Oct 18, 2010

Taiwan: Website Launch Enhances Political Discussion

A recent website launch by Google and its subsidiary YouTube enabled interaction of the Taiwanese electorate on-line. It was initiated in preparation of the upcoming municipal elections in Taiwan and makes a significant contribution to the improvement of political discussion and participation.

Below is an article published by Focus Taiwan

Search engine giant Google and its video-sharing subsidiary YouTube launched websites Friday [15 October 2010] for Taiwan's five upcoming special municipality elections, the companies' latest effort to highlight the Internet's role in modern political elections.
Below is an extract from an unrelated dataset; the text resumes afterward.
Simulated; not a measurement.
{"formula": "CaCoP4O12", "space_group": "C2/c", "property": "refractive index and optical absorption", "method": {"name": "r²SCAN+U by independent particles, moved to HSE06's gap, without excitons, local fields, phonons or spin–orbit coupling", "program": "dft", "known_error": "We have no test on magnets, and in our tests on 54 other crystals with direct gaps over 1.2 eV, it missed the refractive index measured below the gap by 3% on average."}, "notes": ["In a magnet one shift for all transitions is crude, and those within an ion's own shell, which colour many such crystals, are missing.", "The onsets share the error of HSE06's gap. In our tests on 44 magnetic insulators of 3d metals, HSE06 missed the measured gap, mostly an edge of absorption, by 0.7 eV on average, and was usually too wide.", "Coordinates of k are in the reciprocal axes of the conventional cell.", "The remaining notes are on the crystal's structure and ground state.", "In our tests on oxides, the gap in r²SCAN with a U missed measured ones by 0.5 eV on average, and was about as often too wide as too narrow.", "r²SCAN+U can choose the wrong magnetic order, or give one to a crystal that really has none."], "caution": "Some of these results are doubtful; see the notes after them.", "structure": {"cell": {"a": 12.231, "b": 8.715, "c": 9.918, "beta": 118.65}, "sites": [["Ca", "4e", 0, 0.5499, 0.25], ["Co", "4c", 0.25, 0.25, 0], ["P", "8f", 0.0029, 0.2206, 0.471], ["P", "8f", 0.1916, 0.0025, 0.6965], ["O", "8f", 0.0392, 0.3607, 0.4199], ["O", "8f", 0.0558, 0.2376, 0.9264], ["O", "8f", 0.0868, 0.1191, 0.1761], ["O", "8f", 0.1228, 0.1128, 0.5512], ["O", "8f", 0.2111, 0.4193, 0.8274], ["O", "8f", 0.233, 0.0855, 0.8424]], "relaxed_in": "r²SCAN+U (U = 2.3 eV on Co)", "starting_structure": "a calculated one from the Materials Project"}, "values": {"refractive_index_at_long_wavelengths": 1.59, "electronic_permittivity": 2.54, "refractive_index_at_589_nm": 1.61, "refractive_index_at_589_nm_by_polarisation": {"at 45° from a": 1.59, "along b": 1.61, "at 16° from c": 1.62}, "birefringence_at_long_wavelengths": 0.021, "birefringence_at_589_nm": 0.022, "abbe_number": 75, "onset_of_direct_absorption_at_1_per_μm_eV": 5.71, "onset_above_band_gap_eV": 0.69, "onset_of_direct_absorption_at_10_per_μm_eV": 8.81, "direct_absorption_at_589_nm_per_μm": 0, "efficiency_of_an_ideal_solar_cell_0.5_μm_thick_by_direct_absorption_percent": 0.0}, "ground_state": {"method": "r²SCAN+U", "program": "dft", "energy_above_hull_meV_per_atom": 0, "magnetic_order": "antiferromagnetic"}, "notes_on_the_results": {"notes": ["Every transition is moved up by 1.17 eV, which makes the least direct gap 5.03 eV, as in HSE06. That is also its band gap, to within 0.02 eV.", "The transition across r²SCAN+U's least direct gap, at the zone-boundary point k = (1, 0, 0), is forbidden or nearly so: its Kane energy 2|p|²/m is under 0.01 eV. No transition at that point up to 3.0 eV higher has a mean Kane energy of 1 eV.", "Direct absorption that is under 1 per μm, but can still matter in a thick piece, begins at the least direct gap of 5.03 eV.", "Some polarisation reaches 1 per μm at 5.70 eV, but from 5.81 to 6.07 eV none does, and only at 6.23 eV do they all. The first polarisation lies at 7° from c and the last nearly perpendicular to the ab plane, 44° apart. In between, the strongest absorption falls back to 0.00 per μm, at 6.00 eV.", "Up to 12 eV, the mean ε₂, smoothed, has peaks of 0.24 at 7.0 eV and 3.4 at 11.2 eV.", "A weaker band lies below the main absorption, and the onset at 1 per μm may be either's."]}, "run_times": {"this_property": ["HSE06 single point with band energies (36 atoms, 16 k-points, bands at 7 k-points, spin-polarised): 1.9 min on 16 vCPUs (AMD EPYC).", "r²SCAN+U single point with independent-particle optics, 2 runs (36 atoms, 84 k-points, spin-polarised): 3.8 min (1 k-point for the optics, 80 empty bands) and 32 min (122 empty bands) on 16 vCPUs (AMD EPYC).", "Together these used 9.9 vCPU-hours."]}}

The Google website and YouTube channel dedicated to the November 27 elections in the special municipalities of Taipei, Xinbei, Taichung, Kaohsiung and Tainan were launched as "online platforms to help Taiwanese voters and candidates interact online, " said Google Taiwan general manager Chien Lee-feng in a statement.

In addition to basic information on each municipality and its election, the website also presents each candidate with a Web page that compiles news stories, blog posts and information from social networking sites such as Facebook and Plurk.

Internet users can also post messages on the page's chat board.

A graphic on the municipality page shows how many times the two candidates were searched on the Internet during the day, a tool for voters to compare the candidates' popularity.

The YouTube channel allows users to upload videos to voice their opinions and questions for candidates.

Google and YouTube have previously launched websites for political elections in various countries, including Australia, Japan, the United Kingdom and the United States.

U.S. President Barack Obama became the first U.S. presidential candidate to successfully utilize the Internet and social networking sites to interact with voters during his 2008 presidential campaign, Google Taiwan associate marketing director Richard Li said.

He added that the Internet has now also become an important aspect of political campaigns in Taiwan.